I've been brooding over the topic of healthcare reform. There are a lot of troubling generalizations out there and I'm not sold on either Clinton or Obama's plans (although Obama's is more palatable to me -- Clinton's vision of enforcing individual mandates makes me cringe). I need to get a better handle on the economics involved. I'd like to learn more about alternative efforts to supply adequate care to the impoverished, the disenfranchised, and the "working poor." I've been musing over how churches have to contend with issues of targeted vs. unrestricted gifts (i.e., people wanting their money spent on glamorous tangibles rather than fixing the wiring). I've been pondering how many of us (myself included) carelessly underwrite celebrity culture each time we splurge on a gossip magazine, and if we -- I -- should make a point of directing that $5 elsewhere if we resent the special treatment they attract. (And yet, do they not deserve their share of that $5 if we find them interesting? Choices, choices...) I keep circling back to the larger, perennial dilemma of balancing individual freedom of choice against the needs/desires of society as a whole, and how thousands of intelligent, well-meaning people disagree on that and which trade-offs they consider acceptable.

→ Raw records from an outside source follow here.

{"compound": "W₃Cr₁₃", "space_group": "Amm2", "method": "r2SCAN meta-GGA", "number of electrons in occupied 5d states per W atom": 5.0, "occupied W 5d band center relative to the Fermi level [eV]": -2.91, "number of electrons in occupied 3d states per Cr atom": 5.0, "occupied Cr 3d band center relative to the Fermi level [eV]": -2.46}
{"compound": "AcSb₃S₆", "space_group": "P2₁/m", "method": "r²SCAN+rVV10", "number of electrons in occupied 6d states per Ac atom": 1.8, "number of electrons in occupied 5f states per Ac atom": 0.5, "VBM-referenced center of mass of the occupied Ac 5f partial DOS [eV]": -2.69, "number of electrons in occupied 5s states per Sb atom": 1.9, "VBM-referenced center of mass of the occupied Sb 5s partial DOS [eV]": -8.12, "number of electrons in occupied 5p states per Sb atom": 2.3}
{"compound": "Ba₄PbAt₄", "space_group": "C2/m", "method": "r²SCAN+rVV10", "number of electrons in occupied 6p states per At atom": 5.7, "VBM-referenced center of mass of the occupied At 6p partial DOS [eV]": -4.01}
{"compound": "Ba₈SrAu₆", "space_group": "R3̄", "method": "r²SCAN+rVV10", "number of electrons in occupied 5p states per Ba atom": 6.0, "occupied Ba 5p band center relative to the Fermi level [eV]": -14.49, "number of electrons in occupied 5d states per Au atom": 9.8, "occupied Au 5d band center relative to the Fermi level [eV]": -4.88}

Gd2TiO5 (space group Pnma) | r²SCAN | electron density of states mass: 4.1 m_e | effective density of conduction states at 300 K: 2.1e+20 per cm³ | distance to the next conduction band of its spin: 0.00 eV | distance to the conduction bottom of the other spin: 0.00 eV | hole mass: 4.7 m_e | hole density of states mass: 2.6 m_e
YGe2NbO8 (space group I-4m2) | r²SCAN | electron density of states mass: 5.3 m_e | effective density of conduction states at 300 K: 3e+20 per cm³ | distance to the next conduction band: 0.93 eV | hole mass: 3.2 m_e | hole density of states mass: 4.9 m_e | effective density of valence states at 300 K: 2.7e+20 per cm³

All of which I haven't been able to pull together into a satisfactory post, but some of the several thousand words I've written so far will likely end up in a sermon later this spring, even though it'll be one of those sermons, where I end up scrubbing the stove and the floors because the Demon of Wanting to be Liked is yet again wrestling with the Seraphim of Searing Frustration (and the Principality of Persuasive Rhetoric lurking nearby with a watering can). There was a passage by Kathleen Norris I found myself revisiting last week:


...when we write about what matters to us most, words will take us places we don't want to go. You begin to see that you will have to say things you don't want to say, that may even be dangerous to say, but are absolutely necessary. A congregation can usually tell when a pastor is preaching from the center, or just sliding by with something easy. A good pastor will employ both methods; and preachers often find that with the sermons they feel bad about, as if they've failed, a parishioner will come up after church to marvel over how much personal meaning that sermon had for them. Such moments remind a preacher of how little control any of us has over our own words, let alone the Word of God.